Reviewing The Neighborhood for the Chicago Tribune, Greg Kot said that Los Lobos had "translated" their mastery of blues, country, R&B and Mexican folk "into 13 songs of startling simplicity and power", describing the album as "East L.A. soul music, played and sung with utter conviction." Chicago Sun-Times critic Don McLeese stated that it "confirms that the music of Los Lobos has deeper dimensions than the good-time revivalism of 'La Bamba'"; in Rolling Stone, McLeese noted the album's "simplicity and understatement" and summarized it as "a bringing-it-all-back-home affair" which "finds a spiritual dimension, a sense of wonder in the course of everyday life." For The Washington Post, Geoffrey Himes wrote that "the album is a bold claim by these second-generation immigrants that they are Americans, and that all of America's culture belongs to them."[3] Ira Robbins of Entertainment Weekly lauded the band's musical versatility and concluded that "despite the disconcerting lack of focus, what's in this musical melting pot is mighty tasty."

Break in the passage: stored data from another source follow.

zinc-blende CdSe [F-43m] (+1.5% uniaxial strain along [110]) was studied in DFT-LDA, where its V/N equals 28 Å³ per atom. Measurements on unstrained CdSe (P63mc) find a volume of 28.05 Å³/atom (diffraction).

hexagonal ScTa5 [P-62m, #189] was studied in DFT (r2SCAN), where its V/N equals 19 Å³ per atom.

Within DFT (PBEsol), orthorhombic GeO2 [Pnma, #62] is found to have a V/N of 12 Å³ per atom. In experiments on GeO2 (P42/mnm), the volume is 9.21 Å³/atom (diffraction).

cubic PtGe2 [Fm-3m, #225] was studied in DFT (PBEsol), where its V/N equals 18 Å³ per atom. Measurements on PtGe2 (Pnnm) find a volume of 17.39 Å³/atom (diffraction).

Within PET-OMat-S (machine-learned potential), Mo2IrSi3 [P4/mmm] is found to have a V/N of 14 Å³ per atom.

Within DFT (r2SCAN), monoclinic Zn3CdSSeTe2 [Cm, #8] is found to have a V/N of 26 Å³ per atom.

Within hybrid DFT (HSE06), AuBiOTe [P4/nmm] is found to have a V/N of 21 Å³ per atom.

Within SOGGA, MoSi2-type Au2Al (+1% equibiaxial strain in (001)) is found to have a V/N of 16 Å³ per atom.

orthorhombic Ba2SnGe [Amm2, #38] was studied in PBEsol+D3(BJ), where its V/N equals 33 Å³ per atom.

InSb-IV [Cmcm, #63] (ε_[100] = -1.2%, uniaxial) was studied in hybrid DFT (HSE06), where its V/N equals 28 Å³ per atom. Experiment gives unstrained InSb (F-43m) a volume of 33.98 Å³/atom (diffraction).

Within DFT (r2SCAN), orthorhombic Rb2LiBi [Cmcm, #63] is found to have a V/N of 42 Å³ per atom.

Within hybrid DFT (HSE06), tetragonal CoPt2Ni2 [I4mm, #107] (remark: doubtful) is found to have a V/N of 13 Å³ per atom.

Within DFT (PBEsol), MgZn3Se3Te [Pmm2] is found to have a V/N of 25 Å³ per atom.

cubic ScPtCo4 [F-43m, #216] was studied in DFT (PBEsol), where its V/N equals 13 Å³ per atom.

Within DFT (r2SCAN), trigonal BaScCu2Ge2 [P-3m1, #164] is found to have a V/N of 21 Å³ per atom.

Within AM05, tetragonal VIrGa [I4mm, #107] is found to have a V/N of 14 Å³ per atom.

Within DFT (r2SCAN), monoclinic Ba3Sr3As2PBr3 [Cm, #8] (+3.6% equibiaxial strain in (010)) is found to have a V/N of 37 Å³ per atom.

Within DFT (r2SCAN), cubic TiNb2Mo [F-43m, #216] is found to have a V/N of 17 Å³ per atom.

Within HISS, t-HfO2 is found to have a V/N of 11 Å³ per atom. Experiment gives HfO2 (P21/c) a volume of 11.53 Å³/atom (diffraction).

Al4SiC4 [P63mc] was studied in PET-OMAD-S (machine-learned potential), where its V/N equals 11 Å³ per atom. In the lab, it shows a volume of 11.20 Å³/atom (298 K, diffraction).

tetragonal SrLu2S2H4 [I4/mmm, #139] (ε_[100] = +0.5%, uniaxial) was studied in DFT-LDA, where its V/N equals 14 Å³ per atom.

Within DFT-LDA, orthorhombic SiS2 (ε_[100] = -3%, uniaxial) (remark: doubtful: it relaxed to a cell whose proportions differ from the given one's by over 8%) is found to have a V/N of 22 Å³ per atom. Measurements on unstrained SiS2 (Ibam) find a volume of 24.65 Å³/atom (diffraction).

tetragonal B4P2AsSb [P-4m2, #115] was studied in DFT (r2SCAN), where its V/N equals 14 Å³ per atom.

rhombohedral InB4P3As2 [R3m, #160] (external pressure of 1.5 GPa) was studied in DFT (PBEsol), where its V/N equals 15 Å³ per atom.

Within hybrid DFT (HSE06), rhombohedral HgIn4As4Se [R3m, #160] is found to have a V/N of 29 Å³ per atom.

Within SOGGA11, Ta2W2Cu [I4/mmm] is found to have a V/N of 17 Å³ per atom.

B2 MgTl [Pm-3m, #221] was studied in DFT (PBEsol), where its V/N equals 24 Å³ per atom. In the lab, it shows a volume of 23.88 Å³/atom (diffraction).

Within DFT (PBEsol), IrPt [R-3m] is found to have a V/N of 15 Å³ per atom.

Within HSE12s, tetragonal LiSr2AsO [P4/mmm, #123] is found to have a V/N of 21 Å³ per atom.

orthorhombic Cs4Ag2PAs [Amm2, #38] was studied in DFT (PBEsol), where its V/N equals 34 Å³ per atom.

ZnRh2Pt [I4/mmm] was studied in MACE-MPA-0 (machine-learned potential), where its V/N equals 14 Å³ per atom.

Within PET-MAD-S 1.6 (machine-learned potential), hexagonal Ca2InCuP2 [P-6m2, #187] is found to have a V/N of 22 Å³ per atom.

Los Angeles Times journalist Chris Willman credited Los Lobos with maintaining their "edge" throughout The Neighborhood, even in moments that "are so outrightly sentimental that they would be sheer Capra-corn in almost any other group's hands". While finding the band's songwriting not at par with "their stylistic mastery", Gavin Martin of NME deemed the album "Los Lobos' most successful collection to date". Critic Robert Christgau, however, merely gave it a grade of "neither".[8]
Retrospectively, AllMusic's Mark Deming called The Neighborhood "a genuine step forward for a great band, as well as the jumping-off point to their most experimental period." In The Rolling Stone Album Guide, J. D. Considine commented that the album showed Los Lobos sounding "reinvigorated" and "stronger than ever" with material that played to the band's musical strengths. Trouser Press praised it as "exciting, evocative and highly satisfying."[9]